From the above, it appears that whether the assessee derived its profits and gains from the sale of articles or things or computer software, which is/ are manufactured or produced and ownedby it ? or whether it derived its profits and gains from rendering services etc ? have not been examined. In the facts and circumstances, the issue, i.e., whether the assessee is eligible for the claim of deduction u/s. 10A or not ? is required to be examined, and hence this issue is remitted back to the AO for due examination, afresh. The assessee shall place all the materials on which it relies on, in support of its claim, and comply to the A O’s requirements as
per law.
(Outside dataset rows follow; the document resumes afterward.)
Formula, Symmetry, Case, Method, Remark, Result, observed
SrRuOsO6, P312, "(11-20) surface, 7.9 Å film", HSE, doubtful, net magnetic moment μ 0.07 μ_B/atom, -
ZrSnPtS₆, "Cm, No. 8", -, HSE, -, calculated largest Eg near the Fermi energy 1.956 eV; calculated energy of the lowest unoccupied state relative to the highest occupied state 1.956 eV, -
HfTa₂NbN₄, "P3m1, No. 156", "(11-20) surface, 4.5 Å thick film", GGA-PBEsol, -, DOS within ~0.2 eV of EF 0.672 states/eV per atom, -
Pt₃NiO₈, "R-3m, No. 166", -, HISS, -, CBM effective mass 1.87 m0, -
Hf2PbC, P63/mmc, "(11-20) surface, 6.7 Å film", GGA-PBEsol, -, E_surf 2.14 J m-2, -
HfCu₂Al, "P6₃/mmc, No. 194", -, rev-vdW-DF2, doubtful: it includes the strain energy of another functional's geometry, enthalpy of formation -0.36 eV/atom, -
periclase (MgO), -, "Ti-on-Mg substitution, site fraction 1/27", BEEF-vdW, -, total magnetic moment per cell 2.002 Bohr magnetons; max. atomic spin moment ms 1.589 Bohr magnetons, -
In₄GaTe₃Se₂, "R3m, No. 160", "(010) surface, 4.2 Å thick film", HSE, doubtful, calculated band gap 0.63 eV, -
Ta3Mn, Pm-3n, "neutral Mn vacancy, 32-atom cell", PBEsol+DMFT, -, maximum PM-phase persistent d-shell moment 0.822 Bohr magnetons; maximum instantaneous local moment of a d shell 2.251 Bohr magnetons, -
PdNiSn₂, "P-3m1, No. 164", "(10-10) surface, 10.4 Å thick film", BEEF-vdW, -, vacuum work function 4.51 eV, -
Ti2TaSn, P4/mmm, -, WC, -, DOS within ~0.2 eV of EF 0.729 states/eV per atom; mean carrier speed at the Fermi energy 3.473 10⁵ m/s, -
WGe₂, "I4/mmm, No. 139", -, r²SCAN, -, DOS within ~0.2 eV of EF 0.209 states/eV per atom; mean carrier speed at the Fermi energy 4.682 10⁵ m/s, -
FrMnBr₃, "P6₃/mmc, No. 194", "Cl-on-Br substitution, site fraction 1/18", MS0, not the ground state; doubtful: it includes the strain energy of another functional's geometry, ΔE_sub -0.36 eV, -
CsEuS₂, "R-3m, No. 166", "(11-20) surface, 8.3 Å thick film", r²SCAN, -, ionization potential (IP) 4.41 eV, -
La4Ag3Sn, I4/mmm, -, OFR2, -, DOS within ~0.4 eV of EF 1.038 states/eV per atom, -
YSc₃Ni₄, "R-3m, No. 166", "(10-10) surface, 6.4 Å thick film", r²SCAN, -, calculated band gap 0.00 eV, -
Y₃Sc₂In₃N₈, "C2/m, No. 12", "neutral Y-site vacancy (site 1 of 2), 32-atom host supercell, chemical potentials taken from the elemental phases", HSE, doubtful: it includes the strain energy of another functional's geometry, defect formation energy 10.02 eV, -
SrLa2Ag2Al7, C2/m, "neutral Ag vacancy, 36-atom cell", GGA-PBEsol, -, DOS within ~0.4 eV of EF 0.472 states/eV per atom, -
Y2C electride, R-3m, -, PET-OMAD-S (machine-learned potential), -, volume per atom 22.2 Å³/atom, volume 22.71 Å³/atom (diffraction)
TiNi₃Al₄, "I4/mmm, No. 139", "(100) surface, 7.7 Å thick film", GGA-PBEsol, -, net magnetic moment μ 0.02 μ_B/atom, -
Mg₃Sn₂ZnO₆, "Pm, No. 6", "N-on-O substitution (next to 1 Mg and 3 Sn), site fraction 1/24", RS-DDH, "doubtful: the moment doesn't fit the electron count, so bands are partly filled on this k-mesh", calculated largest Eg near the Fermi energy 1.863 eV; calculated energy of the lowest unoccupied state relative to the highest occupied state 0.000 eV; total magnetic moment per cell 0.500 Bohr magnetons; max. atomic spin moment ms 0.182 Bohr magnetons, -
Gd₂O₃, "Ia-3, No. 206", "H-on-O substitution, site fraction 1/24", GGA-PBEsol, -, total magnetic moment per cell 111 Bohr magnetons; max. atomic spin moment ms 6.846 Bohr magnetons, -
Ag5AuSn2, Amm2, -, PET-OMat-S (machine-learned potential), -, enthalpy of formation 0.00 eV/atom, -
GeSi₃, "P31m, No. 157", "P-on-Ge substitution (site 2 of 2), x_P = 5.56%", r²SCAN, -, a-axis lattice constant 6.701 Å; c-axis length 6.368 Å; average of the 4 shortest interatomic distances from the doping site 2.358 Å; volumetric strain based on volume per atom -0.352 %, -
BaSr₂Sc₂O₆, "I4/mmm, No. 139", "(101) surface, 4.0 Å thick film", HSE, -, calculated min. direct gap 4.268 eV, -
HfTiAsP, "P6₃mc, No. 186", "neutral Ti-site vacancy, 32-site supercell", HSE, -, DOS within ~0.4 eV of EF 0.337 states/eV per atom, -
Ca₂AuGa, "Fm-3m, No. 225", "(110) surface, 7.6 Å thick film", r²SCAN, -, mean nearest-neighbor separation 3.067 Å; distance between the top and bottom atomic planes of the slab 5.206 Å; smallest interatomic separation 2.922 Å, -
Mg₃Ir₂PtIn₃, "P-62m, No. 189", -, r²SCAN, -, DOS within ~0.4 eV of EF 0.400 states/eV per atom, -
CaV₂B₆, "Immm, No. 71", -, MACE-MPA-0 (machine-learned potential), -, bulk elastic modulus 216 GPa, -
InAl2BN4, P-42m, "neutral N vacancy, 32-atom cell", r²SCAN, -, total magnetic moment per cell 1 Bohr magnetons; max. atomic spin moment ms 0.106 Bohr magnetons, -
4Hb-TaS₂, -, -, DFT-LDA, -, DOS within ~0.4 eV of EF 0.525 states/eV per atom, -
AgCuGa, "P-6m2, No. 187", "In-on-Ga substitution, site fraction 1/12", GGA-PBEsol, doubtful, DOS within ~0.4 eV of EF 0.281 states/eV per atom, -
{"compound": "thortveitite-type Mg2As2O7 (110) surface", "system": "15.5-Å-thick slab", "method": "PBEsol", "ionization potential (IP) [eV]": 7.6}
{"compound": "In2GaP2As (100) surface", "space_group": "Imm2, #44", "system": "4.2-Å-thick slab", "method": "MACE-MPA-0+D3(BJ) (machine-learned potential)", "surface energy per unit area [J/m2]": 0.7}
{"compound": "orthorhombic WP2 (010) surface", "system": "11.1-Å-thick slab", "method": "PBEsol", "DOS within ~0.2 eV of EF [states/eV per atom]": 0.382}
{"compound": "PdNiSi2", "space_group": "Pmn21", "system": "(100) surface, 10.2 Å film", "method": "PET-OMat-S (machine-learned potential)", "surface energy per unit area [J/m2]": 1.3}
{"compound": "BeZnCdTe3", "space_group": "Cc, #9", "method": "PET-OMAD-S (machine-learned potential)", "G_VRH [GPa]": 21.79, "VRH Young's modulus [GPa]": 56.72, "max. Γ phonon freq. (computed cell) [1/cm]": 449.3, "BeZn2Te3–BeCd2Te3 mixing energy (Imm2 endmembers as reference) [meV per atom]": 3.526, "Poisson's ratio (Hill)": 0.301, "polycrystalline longitudinal sound velocity [km s⁻¹]": 3.670}
{"compound": "CdO", "system": "(110)-cut slab, thickness t ≈ 14 Å", "method": "SCAN", "electron affinity χ [eV]": 5.5}
{"compound": "VWCN (11-20) surface", "space_group": "R3m, #160", "system": "6.1-Å-thick slab", "method": "r2SCAN", "remark": "doubtful: it includes the strain energy of another functional's geometry", "surface energy per unit area [J/m2]": 2.3}
{"compound": "rock salt BaO (110) surface", "system": "11.7-Å-thick slab", "method": "rigid-ion Morse (force field)", "surface energy per unit area [J/m2]": 1.0}
{"compound": "BeZnO2", "space_group": "P3m1, #156", "method": "HSEsol", "calculated largest energy gap near the Fermi level [eV]": 3.809, "calculated HOMO-LUMO gap [eV]": 3.809}
{"compound": "Li3AgBe4P4", "space_group": "I4mm, #107", "method": "PBE0", "calculated largest energy gap near the Fermi level [eV]": 2.240, "calculated HOMO-LUMO gap [eV]": 2.240}
{"compound": "Cd2TiSnO6", "space_group": "R3, #146", "method": "LDA", "volume [A^3/atom]": 12}
{"compound": "Ge3Si3N8", "space_group": "P-6, #174", "system": "neutral Si_Ge defect, supercell size: 28 atoms", "method": "B3LYP", "calculated largest energy gap near the Fermi level [eV]": 5.260, "calculated HOMO-LUMO gap [eV]": 5.260}
{"compound": "Si6Ge2CSn3", "space_group": "Cm", "method": "rev-vdW-DF2", "volume [A^3/atom]": 22}
{"compound": "orthorhombic ZnSiN2 (010) surface", "space_group": "Pna21, #33", "system": "15.6-Å-thick slab", "method": "PBEsol", "electron affinity χ [eV]": 3.5}
{"compound": "NaLiLa2Ti4O12", "space_group": "I4/mmm, #139", "method": "PBE", "calculated band gap [eV]": 2.1}
{"compound": "WC-type NbN", "space_group": "P-6m2, #187", "system": "C_N defect, -0.5% (0001) epitaxial strain, dopant fraction 1/27", "method": "MACE-MPA-0 (machine-learned potential)", "energy of substitution [eV]": 2.2}
{"compound": "CaH2", "space_group": "Fm-3m", "system": "(110) surface, 17.1 Å film", "method": "PBEsol", "surface energy per unit area [J/m2]": 0.6}
{"compound": "PtPdGeSi (100) surface", "space_group": "Pmn21, #31", "system": "7.2-Å-thick slab", "method": "PBEsol", "work function Φ [eV]": 4.8}
{"compound": "SbTiO3 (11-20) surface", "space_group": "R3m, #160", "system": "5.6-Å-thick slab", "method": "LDA", "remark": "doubtful: it includes the strain energy of another functional's geometry", "surface energy per unit area [J/m2]": 0.4}
{"compound": "TaNb3S4Se4", "space_group": "P3m1, #156", "system": "In_Nb defect (site 2 of 3), sublattice concentration 1/9", "method": "PBE+D3(BJ)", "remark": "doubtful", "DOS within ~0.4 eV of EF [states/eV per atom]": 0.675}
{"compound": "CuGaBr4", "space_group": "P2/m, #10", "method": "LDA", "calculated minimum direct band gap [eV]": 0.358}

The A O is free to conduct appropriate enquiry , as deemed fit, but he shall furnish adequate opportunity to the assessee on the material etc to be used against it and shall determine whether the assessee is eligible to claim the deduction u/s. 10A or not in accordance with law. If it is found that the assessee is eligible to claim the deduction u/s 10A, then , the AO shall allow the deduction to the extent the sale proceeds of such articles or things or computer software exported out of India are received in, or brought into, India by the assessee in convertible foreign exchange, within a period of six months from the end of the previous year or, within such further period as the competent authority may allow in this behalf. Thus, the assessee’s appeal is treated as allowed to the above extent.
In the result, the assessee’s appeal is treated as partly allowed.
Order pronounced on Wednesday, the 19th day of September, 2018 at Chennai.